*AIM OF THE EXERCISE:*
The line containing "A: The average volume per atom is 19.9" marks the end: write out exactly every line from the first line of the data below through that line, and only those.

*Items from a dataset:*
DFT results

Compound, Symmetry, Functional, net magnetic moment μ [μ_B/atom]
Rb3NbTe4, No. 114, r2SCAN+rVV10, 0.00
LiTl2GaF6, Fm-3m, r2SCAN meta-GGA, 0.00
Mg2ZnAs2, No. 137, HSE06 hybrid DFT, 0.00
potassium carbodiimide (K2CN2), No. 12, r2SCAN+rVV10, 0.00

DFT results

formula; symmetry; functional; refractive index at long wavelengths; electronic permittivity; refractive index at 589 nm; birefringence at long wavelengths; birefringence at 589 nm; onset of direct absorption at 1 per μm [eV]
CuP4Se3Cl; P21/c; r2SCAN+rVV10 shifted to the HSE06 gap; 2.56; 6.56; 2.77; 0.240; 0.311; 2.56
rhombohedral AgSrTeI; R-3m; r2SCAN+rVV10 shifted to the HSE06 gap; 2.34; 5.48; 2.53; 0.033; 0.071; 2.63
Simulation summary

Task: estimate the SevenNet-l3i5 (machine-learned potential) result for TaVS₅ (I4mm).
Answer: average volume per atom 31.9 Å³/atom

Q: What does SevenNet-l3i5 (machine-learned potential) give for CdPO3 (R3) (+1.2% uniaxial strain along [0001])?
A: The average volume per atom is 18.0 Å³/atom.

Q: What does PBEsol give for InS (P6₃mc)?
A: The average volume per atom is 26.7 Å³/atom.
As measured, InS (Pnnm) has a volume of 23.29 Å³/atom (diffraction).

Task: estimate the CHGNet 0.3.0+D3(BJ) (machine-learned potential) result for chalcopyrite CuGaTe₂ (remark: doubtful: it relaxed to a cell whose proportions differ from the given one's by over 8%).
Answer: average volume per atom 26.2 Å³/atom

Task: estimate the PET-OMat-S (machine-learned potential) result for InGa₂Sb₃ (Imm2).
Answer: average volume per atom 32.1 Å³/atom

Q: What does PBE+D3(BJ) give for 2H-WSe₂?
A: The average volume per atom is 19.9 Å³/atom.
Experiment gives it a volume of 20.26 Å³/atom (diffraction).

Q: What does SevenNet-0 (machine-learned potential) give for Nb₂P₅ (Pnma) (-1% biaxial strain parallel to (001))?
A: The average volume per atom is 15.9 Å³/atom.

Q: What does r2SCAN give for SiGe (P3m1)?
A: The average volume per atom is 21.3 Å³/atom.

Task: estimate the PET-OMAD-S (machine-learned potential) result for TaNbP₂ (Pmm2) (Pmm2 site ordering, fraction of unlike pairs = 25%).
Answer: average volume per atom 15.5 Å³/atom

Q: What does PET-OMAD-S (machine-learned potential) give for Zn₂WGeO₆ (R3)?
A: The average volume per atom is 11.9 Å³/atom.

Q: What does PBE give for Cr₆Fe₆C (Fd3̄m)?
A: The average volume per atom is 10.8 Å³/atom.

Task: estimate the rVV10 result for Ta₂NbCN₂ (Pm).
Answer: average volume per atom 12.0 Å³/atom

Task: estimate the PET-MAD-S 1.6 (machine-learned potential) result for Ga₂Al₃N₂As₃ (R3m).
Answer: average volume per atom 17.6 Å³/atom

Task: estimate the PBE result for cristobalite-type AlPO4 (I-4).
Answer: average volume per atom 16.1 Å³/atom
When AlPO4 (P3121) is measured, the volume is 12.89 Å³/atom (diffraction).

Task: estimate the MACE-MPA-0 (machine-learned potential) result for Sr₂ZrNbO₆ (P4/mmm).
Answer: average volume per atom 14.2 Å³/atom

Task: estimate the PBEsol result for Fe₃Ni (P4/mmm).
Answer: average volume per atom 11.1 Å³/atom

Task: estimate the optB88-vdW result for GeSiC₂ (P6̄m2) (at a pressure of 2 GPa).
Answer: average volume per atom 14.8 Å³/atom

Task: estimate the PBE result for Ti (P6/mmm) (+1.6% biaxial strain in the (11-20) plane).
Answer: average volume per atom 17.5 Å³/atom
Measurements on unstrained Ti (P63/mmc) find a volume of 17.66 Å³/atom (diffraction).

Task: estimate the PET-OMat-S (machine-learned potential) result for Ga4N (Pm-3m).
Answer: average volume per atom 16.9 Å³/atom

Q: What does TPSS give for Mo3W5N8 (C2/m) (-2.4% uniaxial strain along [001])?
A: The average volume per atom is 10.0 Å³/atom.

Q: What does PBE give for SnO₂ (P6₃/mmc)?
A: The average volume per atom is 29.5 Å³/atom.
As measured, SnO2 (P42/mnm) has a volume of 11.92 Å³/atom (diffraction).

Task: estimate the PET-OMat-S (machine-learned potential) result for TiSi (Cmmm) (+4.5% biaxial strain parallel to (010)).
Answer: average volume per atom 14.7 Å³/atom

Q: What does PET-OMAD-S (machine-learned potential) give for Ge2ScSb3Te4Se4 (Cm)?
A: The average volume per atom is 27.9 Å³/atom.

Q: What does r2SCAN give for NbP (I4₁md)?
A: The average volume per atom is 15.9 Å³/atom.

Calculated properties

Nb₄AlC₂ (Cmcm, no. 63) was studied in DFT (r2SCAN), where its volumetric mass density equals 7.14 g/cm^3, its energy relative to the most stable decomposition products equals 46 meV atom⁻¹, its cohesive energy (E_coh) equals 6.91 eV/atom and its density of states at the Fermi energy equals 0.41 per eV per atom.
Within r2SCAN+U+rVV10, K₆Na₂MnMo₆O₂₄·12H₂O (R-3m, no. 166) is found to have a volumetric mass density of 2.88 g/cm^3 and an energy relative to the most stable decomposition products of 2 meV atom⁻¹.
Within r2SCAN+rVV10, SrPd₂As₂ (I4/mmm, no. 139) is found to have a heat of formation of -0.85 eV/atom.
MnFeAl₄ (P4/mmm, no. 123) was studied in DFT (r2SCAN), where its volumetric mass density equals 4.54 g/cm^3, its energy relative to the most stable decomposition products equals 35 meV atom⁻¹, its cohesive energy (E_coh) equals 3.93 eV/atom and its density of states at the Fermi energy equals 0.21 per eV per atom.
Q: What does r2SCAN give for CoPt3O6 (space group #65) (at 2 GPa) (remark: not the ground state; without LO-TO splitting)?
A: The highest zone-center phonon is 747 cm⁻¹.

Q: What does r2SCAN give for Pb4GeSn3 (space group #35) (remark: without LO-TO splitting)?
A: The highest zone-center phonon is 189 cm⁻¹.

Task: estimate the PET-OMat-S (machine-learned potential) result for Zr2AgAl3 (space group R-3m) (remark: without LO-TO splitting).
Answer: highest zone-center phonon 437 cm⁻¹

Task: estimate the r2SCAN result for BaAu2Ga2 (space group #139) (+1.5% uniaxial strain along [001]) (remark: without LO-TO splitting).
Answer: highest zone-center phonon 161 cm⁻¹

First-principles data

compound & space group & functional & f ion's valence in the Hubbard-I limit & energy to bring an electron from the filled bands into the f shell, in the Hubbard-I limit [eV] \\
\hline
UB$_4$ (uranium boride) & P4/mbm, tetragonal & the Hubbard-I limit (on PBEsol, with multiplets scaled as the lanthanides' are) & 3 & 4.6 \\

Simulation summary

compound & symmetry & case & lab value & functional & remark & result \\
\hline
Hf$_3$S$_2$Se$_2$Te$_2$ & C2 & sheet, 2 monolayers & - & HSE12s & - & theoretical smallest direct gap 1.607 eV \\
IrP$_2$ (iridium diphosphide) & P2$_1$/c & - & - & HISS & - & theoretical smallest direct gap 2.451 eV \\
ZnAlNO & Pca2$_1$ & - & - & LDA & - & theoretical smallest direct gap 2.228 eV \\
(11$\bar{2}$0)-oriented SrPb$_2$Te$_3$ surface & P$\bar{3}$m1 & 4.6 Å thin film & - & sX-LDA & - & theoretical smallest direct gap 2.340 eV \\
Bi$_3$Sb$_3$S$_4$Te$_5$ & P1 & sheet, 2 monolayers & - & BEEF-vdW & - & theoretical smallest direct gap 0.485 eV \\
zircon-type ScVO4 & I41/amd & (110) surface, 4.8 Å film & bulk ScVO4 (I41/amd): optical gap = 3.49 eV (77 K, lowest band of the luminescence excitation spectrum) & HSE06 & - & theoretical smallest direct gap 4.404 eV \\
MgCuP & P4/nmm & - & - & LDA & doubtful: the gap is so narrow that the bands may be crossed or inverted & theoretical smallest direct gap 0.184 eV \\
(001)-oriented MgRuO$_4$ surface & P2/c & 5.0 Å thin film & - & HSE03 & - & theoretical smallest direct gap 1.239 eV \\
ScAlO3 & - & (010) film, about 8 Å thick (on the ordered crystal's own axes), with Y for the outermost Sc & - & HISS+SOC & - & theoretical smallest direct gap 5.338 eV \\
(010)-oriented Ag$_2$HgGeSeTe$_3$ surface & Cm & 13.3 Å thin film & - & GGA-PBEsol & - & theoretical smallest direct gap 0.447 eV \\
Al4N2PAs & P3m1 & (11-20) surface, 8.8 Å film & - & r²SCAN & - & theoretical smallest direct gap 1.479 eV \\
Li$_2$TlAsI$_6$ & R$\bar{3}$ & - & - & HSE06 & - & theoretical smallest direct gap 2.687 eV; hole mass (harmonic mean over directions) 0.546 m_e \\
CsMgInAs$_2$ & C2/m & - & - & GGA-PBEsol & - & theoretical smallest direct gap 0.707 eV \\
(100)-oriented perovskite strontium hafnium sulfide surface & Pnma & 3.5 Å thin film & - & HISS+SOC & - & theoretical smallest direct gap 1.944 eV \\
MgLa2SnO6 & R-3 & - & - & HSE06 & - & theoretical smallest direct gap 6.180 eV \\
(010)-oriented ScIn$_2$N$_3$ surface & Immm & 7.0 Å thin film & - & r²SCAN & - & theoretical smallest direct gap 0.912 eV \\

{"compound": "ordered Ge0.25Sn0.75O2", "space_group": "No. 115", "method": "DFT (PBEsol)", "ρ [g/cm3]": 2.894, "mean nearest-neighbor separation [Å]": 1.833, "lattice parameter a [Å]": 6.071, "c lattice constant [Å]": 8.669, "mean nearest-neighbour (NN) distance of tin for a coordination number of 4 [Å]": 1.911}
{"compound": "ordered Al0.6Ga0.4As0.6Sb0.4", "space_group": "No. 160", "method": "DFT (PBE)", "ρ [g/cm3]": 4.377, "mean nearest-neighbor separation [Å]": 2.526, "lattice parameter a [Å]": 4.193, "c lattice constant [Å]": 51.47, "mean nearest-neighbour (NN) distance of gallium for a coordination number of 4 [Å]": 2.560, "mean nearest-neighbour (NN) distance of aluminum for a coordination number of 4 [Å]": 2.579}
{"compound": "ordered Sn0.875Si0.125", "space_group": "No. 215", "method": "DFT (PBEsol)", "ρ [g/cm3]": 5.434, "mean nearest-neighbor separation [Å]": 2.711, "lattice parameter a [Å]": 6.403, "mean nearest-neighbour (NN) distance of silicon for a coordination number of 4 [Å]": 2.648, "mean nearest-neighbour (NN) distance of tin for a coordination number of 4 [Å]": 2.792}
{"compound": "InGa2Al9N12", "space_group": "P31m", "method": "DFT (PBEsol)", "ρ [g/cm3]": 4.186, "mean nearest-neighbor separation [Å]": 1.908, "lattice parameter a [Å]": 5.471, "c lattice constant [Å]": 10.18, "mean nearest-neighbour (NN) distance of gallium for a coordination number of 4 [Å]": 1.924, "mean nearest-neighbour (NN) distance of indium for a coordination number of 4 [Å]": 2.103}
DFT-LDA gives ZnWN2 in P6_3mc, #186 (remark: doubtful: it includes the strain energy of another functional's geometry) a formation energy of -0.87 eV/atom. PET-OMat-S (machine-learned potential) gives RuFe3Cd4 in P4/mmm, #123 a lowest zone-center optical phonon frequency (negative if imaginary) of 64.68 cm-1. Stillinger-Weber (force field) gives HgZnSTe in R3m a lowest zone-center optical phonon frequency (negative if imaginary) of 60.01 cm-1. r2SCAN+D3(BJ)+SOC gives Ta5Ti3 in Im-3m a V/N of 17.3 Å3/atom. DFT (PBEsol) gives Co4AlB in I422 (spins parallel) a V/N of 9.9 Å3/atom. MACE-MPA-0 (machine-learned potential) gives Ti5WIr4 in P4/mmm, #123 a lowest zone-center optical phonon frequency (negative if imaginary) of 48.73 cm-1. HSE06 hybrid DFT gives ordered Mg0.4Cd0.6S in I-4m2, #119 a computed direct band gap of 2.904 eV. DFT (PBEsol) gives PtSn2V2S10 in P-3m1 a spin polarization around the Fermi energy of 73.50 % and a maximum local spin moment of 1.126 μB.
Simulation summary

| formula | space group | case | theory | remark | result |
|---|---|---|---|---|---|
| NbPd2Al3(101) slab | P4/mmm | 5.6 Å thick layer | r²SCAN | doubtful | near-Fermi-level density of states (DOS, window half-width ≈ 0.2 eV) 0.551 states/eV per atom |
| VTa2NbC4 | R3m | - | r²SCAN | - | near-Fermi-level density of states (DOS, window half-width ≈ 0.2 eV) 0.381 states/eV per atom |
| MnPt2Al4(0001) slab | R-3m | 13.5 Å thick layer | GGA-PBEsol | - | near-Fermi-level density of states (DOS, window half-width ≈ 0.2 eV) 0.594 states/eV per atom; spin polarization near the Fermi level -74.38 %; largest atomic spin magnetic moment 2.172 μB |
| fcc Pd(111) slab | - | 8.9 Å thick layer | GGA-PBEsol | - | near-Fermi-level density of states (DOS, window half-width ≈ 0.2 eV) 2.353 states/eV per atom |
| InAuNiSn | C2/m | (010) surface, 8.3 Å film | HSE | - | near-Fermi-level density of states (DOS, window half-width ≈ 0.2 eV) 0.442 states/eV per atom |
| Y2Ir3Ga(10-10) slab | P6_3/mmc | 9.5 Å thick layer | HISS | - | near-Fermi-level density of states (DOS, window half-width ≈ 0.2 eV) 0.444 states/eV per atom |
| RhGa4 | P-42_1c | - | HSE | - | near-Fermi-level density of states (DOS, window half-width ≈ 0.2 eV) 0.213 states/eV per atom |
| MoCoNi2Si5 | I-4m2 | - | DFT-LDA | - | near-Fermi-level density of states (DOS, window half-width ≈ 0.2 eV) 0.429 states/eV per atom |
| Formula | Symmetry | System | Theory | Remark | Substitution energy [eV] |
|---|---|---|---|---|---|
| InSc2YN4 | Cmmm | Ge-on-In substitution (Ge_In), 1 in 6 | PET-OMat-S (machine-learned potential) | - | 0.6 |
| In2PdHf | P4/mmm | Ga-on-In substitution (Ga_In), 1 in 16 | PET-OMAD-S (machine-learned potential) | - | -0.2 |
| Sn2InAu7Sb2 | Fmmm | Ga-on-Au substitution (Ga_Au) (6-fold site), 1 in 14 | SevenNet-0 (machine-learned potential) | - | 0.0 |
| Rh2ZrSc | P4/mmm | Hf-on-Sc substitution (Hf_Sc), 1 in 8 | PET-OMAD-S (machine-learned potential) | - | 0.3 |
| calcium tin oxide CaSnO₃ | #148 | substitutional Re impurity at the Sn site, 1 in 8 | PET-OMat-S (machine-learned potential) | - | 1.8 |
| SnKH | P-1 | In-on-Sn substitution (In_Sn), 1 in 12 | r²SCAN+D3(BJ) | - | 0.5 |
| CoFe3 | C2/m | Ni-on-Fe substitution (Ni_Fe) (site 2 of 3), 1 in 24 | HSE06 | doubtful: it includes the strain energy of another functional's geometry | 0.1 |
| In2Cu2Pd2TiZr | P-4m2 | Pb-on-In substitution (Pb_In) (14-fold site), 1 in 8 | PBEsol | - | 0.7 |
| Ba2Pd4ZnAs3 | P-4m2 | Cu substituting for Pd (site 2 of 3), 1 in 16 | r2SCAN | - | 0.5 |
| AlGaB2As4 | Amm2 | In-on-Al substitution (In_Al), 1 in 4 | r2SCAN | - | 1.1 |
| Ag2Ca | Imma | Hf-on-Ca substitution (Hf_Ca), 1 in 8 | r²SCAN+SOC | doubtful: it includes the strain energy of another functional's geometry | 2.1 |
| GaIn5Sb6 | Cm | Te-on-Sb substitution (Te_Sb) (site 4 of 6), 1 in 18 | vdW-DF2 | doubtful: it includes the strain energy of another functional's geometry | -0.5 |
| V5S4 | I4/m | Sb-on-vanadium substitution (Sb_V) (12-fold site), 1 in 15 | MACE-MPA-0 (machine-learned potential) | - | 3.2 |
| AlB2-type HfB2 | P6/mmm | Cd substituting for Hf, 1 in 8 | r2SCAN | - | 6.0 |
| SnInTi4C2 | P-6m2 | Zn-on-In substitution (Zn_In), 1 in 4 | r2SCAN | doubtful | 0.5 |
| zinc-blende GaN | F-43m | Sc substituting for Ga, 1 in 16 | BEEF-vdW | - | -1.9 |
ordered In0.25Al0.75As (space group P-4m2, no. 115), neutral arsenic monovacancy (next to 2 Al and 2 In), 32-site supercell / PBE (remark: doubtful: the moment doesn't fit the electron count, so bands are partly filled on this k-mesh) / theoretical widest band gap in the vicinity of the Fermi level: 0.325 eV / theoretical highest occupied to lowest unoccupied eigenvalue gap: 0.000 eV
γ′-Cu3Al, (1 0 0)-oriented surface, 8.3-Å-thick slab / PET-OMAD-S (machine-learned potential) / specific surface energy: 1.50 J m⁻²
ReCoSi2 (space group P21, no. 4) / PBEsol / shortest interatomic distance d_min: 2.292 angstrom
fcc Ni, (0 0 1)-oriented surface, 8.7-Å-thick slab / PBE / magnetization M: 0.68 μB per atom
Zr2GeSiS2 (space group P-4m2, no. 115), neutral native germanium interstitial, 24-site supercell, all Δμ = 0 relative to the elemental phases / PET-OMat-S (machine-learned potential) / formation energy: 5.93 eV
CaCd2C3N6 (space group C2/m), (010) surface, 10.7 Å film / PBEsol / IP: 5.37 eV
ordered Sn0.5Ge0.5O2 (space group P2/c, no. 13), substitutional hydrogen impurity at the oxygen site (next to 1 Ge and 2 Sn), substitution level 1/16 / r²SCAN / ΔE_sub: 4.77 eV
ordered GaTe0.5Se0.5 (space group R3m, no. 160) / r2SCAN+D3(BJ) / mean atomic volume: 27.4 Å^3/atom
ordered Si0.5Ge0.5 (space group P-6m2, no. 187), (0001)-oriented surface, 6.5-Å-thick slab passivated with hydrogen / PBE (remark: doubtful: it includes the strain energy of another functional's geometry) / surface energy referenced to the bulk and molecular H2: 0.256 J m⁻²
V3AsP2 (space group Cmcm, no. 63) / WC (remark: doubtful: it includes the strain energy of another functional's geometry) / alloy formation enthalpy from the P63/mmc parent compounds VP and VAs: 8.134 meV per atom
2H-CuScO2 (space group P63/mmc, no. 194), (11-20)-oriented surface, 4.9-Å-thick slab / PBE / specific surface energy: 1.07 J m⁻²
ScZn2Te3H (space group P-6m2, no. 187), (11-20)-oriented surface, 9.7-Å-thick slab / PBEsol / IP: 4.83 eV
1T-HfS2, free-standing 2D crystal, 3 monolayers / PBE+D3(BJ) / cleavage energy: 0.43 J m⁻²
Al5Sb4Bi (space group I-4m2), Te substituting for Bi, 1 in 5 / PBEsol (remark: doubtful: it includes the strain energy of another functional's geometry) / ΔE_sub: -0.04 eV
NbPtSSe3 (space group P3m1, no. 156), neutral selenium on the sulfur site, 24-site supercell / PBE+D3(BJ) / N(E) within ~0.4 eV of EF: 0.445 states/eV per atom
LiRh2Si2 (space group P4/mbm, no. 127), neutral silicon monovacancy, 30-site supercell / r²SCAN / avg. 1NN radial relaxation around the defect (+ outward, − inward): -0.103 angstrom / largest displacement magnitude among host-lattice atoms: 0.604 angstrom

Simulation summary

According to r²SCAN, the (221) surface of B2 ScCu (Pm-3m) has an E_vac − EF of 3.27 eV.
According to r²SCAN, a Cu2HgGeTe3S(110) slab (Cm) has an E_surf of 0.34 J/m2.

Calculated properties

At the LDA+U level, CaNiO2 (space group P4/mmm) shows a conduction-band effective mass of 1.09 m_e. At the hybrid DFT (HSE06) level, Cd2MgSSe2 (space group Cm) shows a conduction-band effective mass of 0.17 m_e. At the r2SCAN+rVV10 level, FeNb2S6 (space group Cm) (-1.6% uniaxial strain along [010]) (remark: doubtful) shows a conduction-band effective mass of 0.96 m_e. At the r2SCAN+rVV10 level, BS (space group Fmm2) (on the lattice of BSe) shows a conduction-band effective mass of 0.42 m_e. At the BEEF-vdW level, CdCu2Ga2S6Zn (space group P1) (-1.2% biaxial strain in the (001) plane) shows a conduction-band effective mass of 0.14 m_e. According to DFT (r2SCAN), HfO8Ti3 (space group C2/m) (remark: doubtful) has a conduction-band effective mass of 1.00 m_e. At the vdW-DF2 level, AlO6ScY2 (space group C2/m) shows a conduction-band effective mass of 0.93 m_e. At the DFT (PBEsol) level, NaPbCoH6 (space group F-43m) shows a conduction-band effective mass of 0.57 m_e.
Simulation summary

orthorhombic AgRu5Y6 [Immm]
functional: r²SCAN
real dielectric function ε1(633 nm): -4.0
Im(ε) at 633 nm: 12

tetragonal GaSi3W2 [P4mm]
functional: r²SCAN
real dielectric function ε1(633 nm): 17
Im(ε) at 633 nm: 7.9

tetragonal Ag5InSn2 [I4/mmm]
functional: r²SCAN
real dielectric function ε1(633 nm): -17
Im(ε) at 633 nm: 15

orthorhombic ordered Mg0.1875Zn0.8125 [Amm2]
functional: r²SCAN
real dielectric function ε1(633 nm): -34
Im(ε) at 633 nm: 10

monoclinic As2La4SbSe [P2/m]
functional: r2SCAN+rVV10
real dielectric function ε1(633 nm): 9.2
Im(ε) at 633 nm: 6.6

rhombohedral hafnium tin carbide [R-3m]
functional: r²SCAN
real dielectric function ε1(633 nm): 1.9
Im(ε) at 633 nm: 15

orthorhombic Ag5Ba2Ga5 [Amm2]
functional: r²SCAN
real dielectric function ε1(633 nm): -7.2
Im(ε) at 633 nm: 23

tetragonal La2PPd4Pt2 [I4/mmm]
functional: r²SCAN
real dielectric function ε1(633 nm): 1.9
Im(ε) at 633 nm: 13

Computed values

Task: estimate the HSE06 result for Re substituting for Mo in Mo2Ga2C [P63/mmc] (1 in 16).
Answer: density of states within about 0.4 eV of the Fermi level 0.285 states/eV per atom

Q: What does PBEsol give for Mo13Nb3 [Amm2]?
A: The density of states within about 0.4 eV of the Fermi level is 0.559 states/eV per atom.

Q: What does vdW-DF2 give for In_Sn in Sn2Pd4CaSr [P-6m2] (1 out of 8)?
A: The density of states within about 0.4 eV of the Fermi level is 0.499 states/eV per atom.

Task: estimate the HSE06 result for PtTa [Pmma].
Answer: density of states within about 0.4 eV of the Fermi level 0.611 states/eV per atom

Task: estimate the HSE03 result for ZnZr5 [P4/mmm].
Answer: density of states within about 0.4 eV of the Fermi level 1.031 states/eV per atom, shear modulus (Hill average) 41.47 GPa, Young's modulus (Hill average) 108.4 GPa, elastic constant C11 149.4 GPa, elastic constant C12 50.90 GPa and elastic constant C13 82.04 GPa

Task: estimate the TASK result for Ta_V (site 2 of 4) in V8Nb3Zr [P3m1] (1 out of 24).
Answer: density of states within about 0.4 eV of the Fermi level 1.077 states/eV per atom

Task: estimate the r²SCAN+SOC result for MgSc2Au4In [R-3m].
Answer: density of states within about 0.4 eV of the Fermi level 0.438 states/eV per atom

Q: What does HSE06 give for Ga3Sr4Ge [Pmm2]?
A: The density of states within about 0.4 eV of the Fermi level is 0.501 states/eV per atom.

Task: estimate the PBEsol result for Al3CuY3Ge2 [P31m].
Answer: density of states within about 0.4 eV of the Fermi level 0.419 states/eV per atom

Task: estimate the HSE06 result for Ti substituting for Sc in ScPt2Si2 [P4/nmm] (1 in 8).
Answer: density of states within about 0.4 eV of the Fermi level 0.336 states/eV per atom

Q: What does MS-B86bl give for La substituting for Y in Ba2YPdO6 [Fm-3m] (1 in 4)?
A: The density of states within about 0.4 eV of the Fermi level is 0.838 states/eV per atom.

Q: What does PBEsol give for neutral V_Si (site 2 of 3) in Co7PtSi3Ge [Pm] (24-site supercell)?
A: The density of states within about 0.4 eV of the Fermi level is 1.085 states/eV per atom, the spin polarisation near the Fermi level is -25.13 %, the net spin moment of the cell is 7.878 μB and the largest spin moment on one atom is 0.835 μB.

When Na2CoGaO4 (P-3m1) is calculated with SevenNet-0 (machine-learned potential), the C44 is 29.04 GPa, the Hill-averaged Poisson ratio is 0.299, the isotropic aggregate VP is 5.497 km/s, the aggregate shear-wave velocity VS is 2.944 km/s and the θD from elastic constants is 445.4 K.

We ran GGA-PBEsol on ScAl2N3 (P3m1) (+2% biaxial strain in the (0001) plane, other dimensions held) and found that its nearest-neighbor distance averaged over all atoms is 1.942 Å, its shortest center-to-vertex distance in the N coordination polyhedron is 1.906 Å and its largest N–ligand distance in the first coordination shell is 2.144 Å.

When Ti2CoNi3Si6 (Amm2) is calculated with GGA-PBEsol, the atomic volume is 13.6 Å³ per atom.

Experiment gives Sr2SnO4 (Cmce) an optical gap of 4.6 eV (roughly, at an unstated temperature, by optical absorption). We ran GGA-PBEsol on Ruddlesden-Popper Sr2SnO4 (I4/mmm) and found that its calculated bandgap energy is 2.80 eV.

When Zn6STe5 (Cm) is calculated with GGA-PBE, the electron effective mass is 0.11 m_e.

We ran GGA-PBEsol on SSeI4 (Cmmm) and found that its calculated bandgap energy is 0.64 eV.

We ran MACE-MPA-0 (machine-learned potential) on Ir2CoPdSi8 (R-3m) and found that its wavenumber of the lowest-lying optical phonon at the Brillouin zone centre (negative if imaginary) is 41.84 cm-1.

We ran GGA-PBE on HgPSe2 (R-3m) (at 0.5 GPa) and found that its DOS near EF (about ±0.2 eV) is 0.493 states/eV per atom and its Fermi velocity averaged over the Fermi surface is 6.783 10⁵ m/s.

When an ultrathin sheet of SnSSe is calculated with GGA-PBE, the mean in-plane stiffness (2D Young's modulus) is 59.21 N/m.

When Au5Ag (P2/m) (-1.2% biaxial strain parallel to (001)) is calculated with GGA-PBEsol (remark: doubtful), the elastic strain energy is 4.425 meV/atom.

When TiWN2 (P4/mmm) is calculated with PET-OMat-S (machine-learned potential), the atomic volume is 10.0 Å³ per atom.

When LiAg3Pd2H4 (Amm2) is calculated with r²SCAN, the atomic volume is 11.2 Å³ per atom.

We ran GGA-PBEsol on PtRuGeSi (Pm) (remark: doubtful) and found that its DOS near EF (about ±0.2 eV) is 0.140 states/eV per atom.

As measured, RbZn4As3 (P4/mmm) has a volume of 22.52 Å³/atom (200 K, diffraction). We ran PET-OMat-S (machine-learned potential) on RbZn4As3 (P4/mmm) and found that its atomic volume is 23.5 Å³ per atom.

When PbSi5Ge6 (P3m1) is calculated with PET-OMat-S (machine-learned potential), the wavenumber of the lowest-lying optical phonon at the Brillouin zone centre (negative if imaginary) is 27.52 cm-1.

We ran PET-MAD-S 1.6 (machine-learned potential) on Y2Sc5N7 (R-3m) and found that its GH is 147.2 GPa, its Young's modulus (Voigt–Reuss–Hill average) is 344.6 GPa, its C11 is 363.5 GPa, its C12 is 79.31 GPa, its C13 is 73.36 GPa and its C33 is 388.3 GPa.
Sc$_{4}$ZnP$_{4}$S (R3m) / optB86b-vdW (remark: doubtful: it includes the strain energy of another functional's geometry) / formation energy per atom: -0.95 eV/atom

*EXERCISE RESPONSE:*
DFT results

Compound, Symmetry, Functional, net magnetic moment μ [μ_B/atom]
Rb3NbTe4, No. 114, r2SCAN+rVV10, 0.00
LiTl2GaF6, Fm-3m, r2SCAN meta-GGA, 0.00
Mg2ZnAs2, No. 137, HSE06 hybrid DFT, 0.00
potassium carbodiimide (K2CN2), No. 12, r2SCAN+rVV10, 0.00

DFT results

formula; symmetry; functional; refractive index at long wavelengths; electronic permittivity; refractive index at 589 nm; birefringence at long wavelengths; birefringence at 589 nm; onset of direct absorption at 1 per μm [eV]
CuP4Se3Cl; P21/c; r2SCAN+rVV10 shifted to the HSE06 gap; 2.56; 6.56; 2.77; 0.240; 0.311; 2.56
rhombohedral AgSrTeI; R-3m; r2SCAN+rVV10 shifted to the HSE06 gap; 2.34; 5.48; 2.53; 0.033; 0.071; 2.63
Simulation summary

Task: estimate the SevenNet-l3i5 (machine-learned potential) result for TaVS₅ (I4mm).
Answer: average volume per atom 31.9 Å³/atom

Q: What does SevenNet-l3i5 (machine-learned potential) give for CdPO3 (R3) (+1.2% uniaxial strain along [0001])?
A: The average volume per atom is 18.0 Å³/atom.

Q: What does PBEsol give for InS (P6₃mc)?
A: The average volume per atom is 26.7 Å³/atom.
As measured, InS (Pnnm) has a volume of 23.29 Å³/atom (diffraction).

Task: estimate the CHGNet 0.3.0+D3(BJ) (machine-learned potential) result for chalcopyrite CuGaTe₂ (remark: doubtful: it relaxed to a cell whose proportions differ from the given one's by over 8%).
Answer: average volume per atom 26.2 Å³/atom

Task: estimate the PET-OMat-S (machine-learned potential) result for InGa₂Sb₃ (Imm2).
Answer: average volume per atom 32.1 Å³/atom

Q: What does PBE+D3(BJ) give for 2H-WSe₂?
A: The average volume per atom is 19.9 Å³/atom.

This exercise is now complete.